While the Bank of Estonia forecast 3.6 percent economic growth for this year in December, markets now expect faster price and interest rate hikes due to the energy crisis. The faster price increase, the resulting slower growth in purchasing power, and the greater uncertainty associated with the energy crisis will collectively lower Estonia's economic growth forecast for this year to 2.8 percent. However, as events in the energy market affect the economy and are simultaneously unpredictable for geopolitical reasons, it is likely that the actual performance of the economy will differ from this forecast in terms of both prices and economic growth.
This year's economic growth is driven by domestic demand, as both consumption expenditure and investments are increasing. The largest increase will be in state defense investments, the majority of which consists of imported goods. Therefore, the money spent on this will flow out of Estonia and not directly contribute to economic growth. However, the amendment to the Income Tax Act will strongly affect people's purchasing power and ability to consume.
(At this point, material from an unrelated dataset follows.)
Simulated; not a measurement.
{"formula": "Ag2TeS3", "space_group": "Cc", "property": "point defect", "of": {"defect": "Sb on Te's site"}, "method": {"name": "HSE06 supercell at one k-point, with the atoms held where r²SCAN left them after a search in PBEsol, and corrected for its size", "program": "VASP 6.6.1, with our DFT code for the band gap and the permittivities, and pydefect 0.10.1 for the correction"}, "notes": ["Charges from +3 to −1 were calculated, in a supercell of 48 atoms whose images lie 11.4 Å apart. There, at one mean-value k-point, away from Γ, VASP relaxed 15 defect structures with PBEsol, and then, with r²SCAN, the best at each charge that the defect held. A relaxation stops, often at its first step in the second functional, once it is predicted to gain under 4 meV more in the first or 8 meV in the second, and that gain is counted. One that runs out of steps may have up to 50 meV left. The size correction (after Kumagai and Oba) uses a static permittivity of 10.0 to 14.6 by axis.", "Only the nearest neighbours are listed, so longer bonds may be left out.", "The remaining notes are on the crystal's structure and ground state.", "r²SCAN puts Cu's and Ag's filled d levels too high, so such a compound's gap is typically 0.6 to 1.1 eV too narrow, and can close."], "caution": "Some of these results are doubtful; see the notes after them.", "values": {"host_band_gap_eV": 2.27, "stable_charges": [1, -1], "transition_levels": [{"charges": "+1/-1", "above_valence_band_eV": 0.45, "below_conduction_band_eV": 1.82}]}, "structure": {"cell": {"a": 6.832, "b": 11.562, "c": 7.987, "beta": 115.79}, "sites": [["Ag", "4a", 0, 0.0499, 0], ["Ag", "4a", 0.004, 0.2808, 0.455], ["Te", "4a", 0.0149, 0.3954, 0.9857], ["S", "4a", 0.2308, 0.2287, 0.1007], ["S", "4a", 0.2598, 0.4601, 0.6801], ["S", "4a", 0.281, 0.128, 0.6375]], "relaxed_in": "r²SCAN", "starting_structure": "a measured one from the Crystallography Open Database"}, "ground_state": {"method": "r²SCAN", "program": "our DFT code", "energy_above_hull_meV_per_atom": 0, "magnetic_order": "none"}, "notes_on_the_results": {"notes": ["VASP then ran HSE06 on four of the defect's structures and on the perfect cell, with the atoms held. Those are the states that were stable in r²SCAN or might become so, and the hybrid hasn't tested any other charge. The valence-band top is the perfect cell's highest level, moved by r²SCAN's step from its k-point to the true top, and the gap of 2.3 eV is HSE06's by our DFT code. These values leave out spin–orbit coupling, which narrows the ground state's gap by 0.04 eV.", "As the Fermi level rises through the gap, the defect's charge goes from +1 to −1. (+1/−1) lies 0.45 eV above the valence-band top and 1.82 eV below the conduction-band bottom. It takes more than one electron at once (negative U), and there the charge 0 lies 0.18 eV higher.", "Counting from the valence-band top, the study from r²SCAN's energies, in the same gap, has (+1/−1) at 0.40 eV.", "At a charge of −1, it has 3 S at 2.43 to 2.48 Å, where Te had 3 S at 2.36 to 2.40 Å. At a charge of +1, it has 4 S at 2.41 to 2.93 Å, where Te had 3 S at 2.36 to 2.40 Å, and lies 0.5 Å off the site, and 2 S atoms have moved 0.8 to 1.0 Å off their sites, and two S have formed a bond of 2.12 Å.", "At a charge of 0, HSE06 leaves a force of 0.9 eV/Å, net of any in the perfect cell, on an atom of a localised state that misses being stable by 0.18 eV, so that state might gain up to some tenths of an eV by relaxing."], "on_the_method": {"known_error": "Twenty donors' levels were 0.13 eV from measured ones on average, but the eight deeper than 0.1 eV were 0.3 off and the worst 1.2."}}, "run_times": {"this_property": ["Our DFT code, r²SCAN single point (12 atoms, 36 k-points): 12 s on 4 vCPUs (Intel Xeon).", "Our DFT code, HSE06 single point with band energies (12 atoms, 36 k-points, bands at 3 k-points): 1.9 min on 16 vCPUs (Intel Xeon).", "Our DFT code, r²SCAN single point with band energies (12 atoms, 84 k-points, bands at 4 k-points): 25 s on 4 vCPUs (Intel Xeon).", "Our DFT code, r²SCAN DFPT Γ-point phonons, permittivity and Born charges with their ground state (12 atoms, 63 k-points, further k-points of its own for the field's response): 84 s on 16 vCPUs (AMD EPYC).", "pydefect, finite-size charge corrections, 19 runs: 2 to 3 s each on 4 vCPUs, summing to 50 s.", "Its runs, timed or not, include those on the perfect crystal, and the semilocal search for the defect's structures."]}}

The average gross monthly salary will rise by approximately 6 percent this year, but the average net salary will increase significantly more, by about 10 percent, due to a lower effective tax rate. This means that even accounting for inflation, real income will increase significantly, which in turn will stimulate consumption and the economy as a whole.
The increased cost of energy due to the war in the Middle East and its indirect effects will keep inflation faster than it would have been otherwise. The price of oil has fluctuated rapidly since the start of military activities in the Middle East, and the uncertainty in the energy market is a significant source of forecast error, as changes in the price of oil are passed on to the prices of other goods and services.
Compared to the 2022 energy crisis and the price spike at that time, the pass-through of the oil price increase to gas and electricity prices is more modest for European countries due to the diversification of suppliers, as confirmed by available data. This reduces the impact of rising oil prices on the entire consumer basket. At the time the forecast was prepared, futures contracts on the oil market indicated that markets expect oil prices to start declining in the second half of the year. If this market assumption holds true, inflation in Estonia would reach 3.8 percent in 2026 and just over 2 percent in the following two years.
The budget deficit and public debt are increasing, which raises the state's annual interest payments. The increase in defense spending to more than 5 percent of the gross domestic product (GDP) and the decrease in revenue resulting from the income tax law amendment are the main factors that will increase the general government budget deficit to 4.4 percent of GDP this year. If the government and parliament do not change course, the deficit will remain at a similar level for the next two years.
Although Estonia's public debt level remains low by international comparison, the Bank of Estonia is concerned about the continued rapid growth of debt. Considering the long-term outlook for Estonia's security, its demographic situation, and rising interest costs, serious consideration should be given to how to return public finances to a sustainable path and slow the growth of the debt burden. In the case of a large and persistent budget deficit, new decisions should bring the budget closer to balance, not further away. Moreover, according to the central bank, tax policy decisions should be well-considered, explained in advance, sustainable, and supportive of economic growth.